Sunday, February 22, 2009

The Wanderer (1965)


Subgenre: Hard scifi, disaster

Science fiction often has a shorter shelf life than most fiction, which is canonically explained away as us being very bad at predicting the future. After all, regular authors don't have to worry about having the entire basis for your story invalidated (Larry Niven's "The Coldest Place" is set on a tide-locked Mercury that doesn't exist), or having calculations show your inventions are astronomically unstable (Niven's "Ringworld") or having one of your crazy ideas becoming a punchline (Larry Niven's contributions to the Star Wars program). But it isn't these stories that have aged poorly - it's the "vintage sexism" of Star Trek miniskirts, and the racism of some of the Golden Age stories in which white scientists travel to different worlds - and battle the savages. Another perfect example of this is Fred Hoyle's novel The Black Cloud, which is compelling (though poorly written) - but so thoroughly stuck in 1950s gender roles that the primary responsibility of the female astrophysicist is to make tea for the real brains.

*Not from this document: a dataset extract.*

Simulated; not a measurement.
{"formula": "Ho2Zn17", "space_group": "R-3m", "property": "surface energy and work function", "of": {"face": "(1 0 -1 1)", "termination": "half a plane of Zn, with 2 Zn at 0.98 Å beneath it as cut"}, "method": {"name": "r²SCAN on a slab", "program": "our DFT code", "known_error": "In our r²SCAN tests, work functions were 0.2 eV too low on average and up to 0.7 (37 faces of 16 crystals), and five elements' mean surface energies within 21% of measurement; compounds' are untested."}, "notes": ["The surface stress is rough: in our test on one face of a metal, it went from 0.8 to 1.9 N/m with the mesh and the thickness.", "The cut leaves half of one plane on each side, and a face that ends in a whole plane can have very different values.", "The cut breaks 24.9 Ho–Zn (3.12 to 3.39 Å) and 24.9 Zn–Zn (2.51 to 2.69 Å) bonds per nm², for the two new faces together.", "The slab is bare and stoichiometric. A learned potential (PET-OMat) chose its cut and starting positions, from which r²SCAN relaxed it. A reconstruction may have been missed, and no other thickness was tried.", "The remaining notes are on the crystal's structure and ground state.", "Ho is calculated as trivalent, with its 4f electrons held in the core, so their moment and levels are left out. Its PAW file is pslibrary's, regenerated with an added f projector that was set by agreement with VASP."], "structure": {"cell": {"a": 8.827, "c": 12.944}, "sites": [["Ho", "6c", 0, 0, 0.335], ["Zn", "6c", 0, 0, 0.0994], ["Zn", "9d", 0.5, 0, 0.5], ["Zn", "18f", 0.2967, 0, 0], ["Zn", "18h", 0.1622, 0.8378, 0.4862]], "relaxed_in": "r²SCAN", "starting_structure": "a measured one from the Crystallography Open Database", "slab": {"atoms": 76, "thickness_A": 13.2, "surface_cell": {"a": 6.68, "b": 13.35, "gamma": 82.7}}}, "values": {"surface_energy_J_per_m2": 1.28, "work_function_eV": 4.11, "tensile_surface_stress_averaged_over_directions_N_per_m": 1.0, "outer_atoms_move_out_from_slab_middle_A": {"Zn": -0.25}}, "ground_state": {"method": "r²SCAN", "program": "our DFT code", "energy_above_hull_meV_per_atom": 0, "magnetic_order_without_4f_moments": "none"}, "notes_on_the_results": {"notes": ["Another cut of this face gives 1.27 J/m², as the mean of its two sides.", "Another cut of this face gives 1.28 J/m², as the mean of its two sides."]}, "run_times": {"this_property": ["The learned potential PET-OMat, first guess at the structure, which DFT may not use (19 atoms): 12 s on 4 vCPUs (AMD EPYC).", "The learned potential PET-OMat, screening and relaxations of candidate slabs, 3 runs (at most 112 atoms): from 38 s (1 face) to 5.3 min (12 faces) on 16 vCPUs, summing to 8.1 min.", "Our DFT code, r²SCAN relaxation in a fixed cell, 7 runs (cell with vacuum): from 1.8 min (38 atoms, 36 k-points, 5 steps) to 4.4 min (57 atoms, 30 k-points, 5 steps) on 16 vCPUs (Intel Xeon), summing to 19 min.", "Our DFT code, r²SCAN single point, 11 runs: from 83 s (57 atoms, 49 k-points, cell with vacuum) to 6.1 min (76 atoms, 45 k-points, cell with vacuum) on 16 vCPUs (Intel Xeon), summing to 31 min.", "Together these used 15 vCPU-hours.", "These runs were for 7 cuts of its faces together."]}}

Books feel dated if they whole-heartedly accept and use the stereotypes of their era; there are lightyears separating 1956's The Stars My Destination and The Black Cloud, and it's because Bester writes real (if large-scale) characters and Hoyle doesn't.

I mention all of this, because I'm not entirely certain where on this spectrum Fritz Leiber's The Wanderer fits. On one hand, it has a real hard science fiction premise, capably executed - "What if an earth-sized planet suddenly appeared near the moon's orbit," and treats it squarely and honestly. Like Stand on Zanzibar, The Wanderer uses a broad cast of characters with disconnected stories, but it doesn't work as well here. Zanzibar uses the gimmick to show the breadth of its world, and to illustrate a society the reader doesn't know - but The Wanderer is trying to show how the 1960s United States (for the most part) would cope with a disaster. Unfortunately, most of the cast end up being stereotypes rather than individuals - the useless stoners, the loner in the ocean, the "loose" type, the gold-digger, and so on.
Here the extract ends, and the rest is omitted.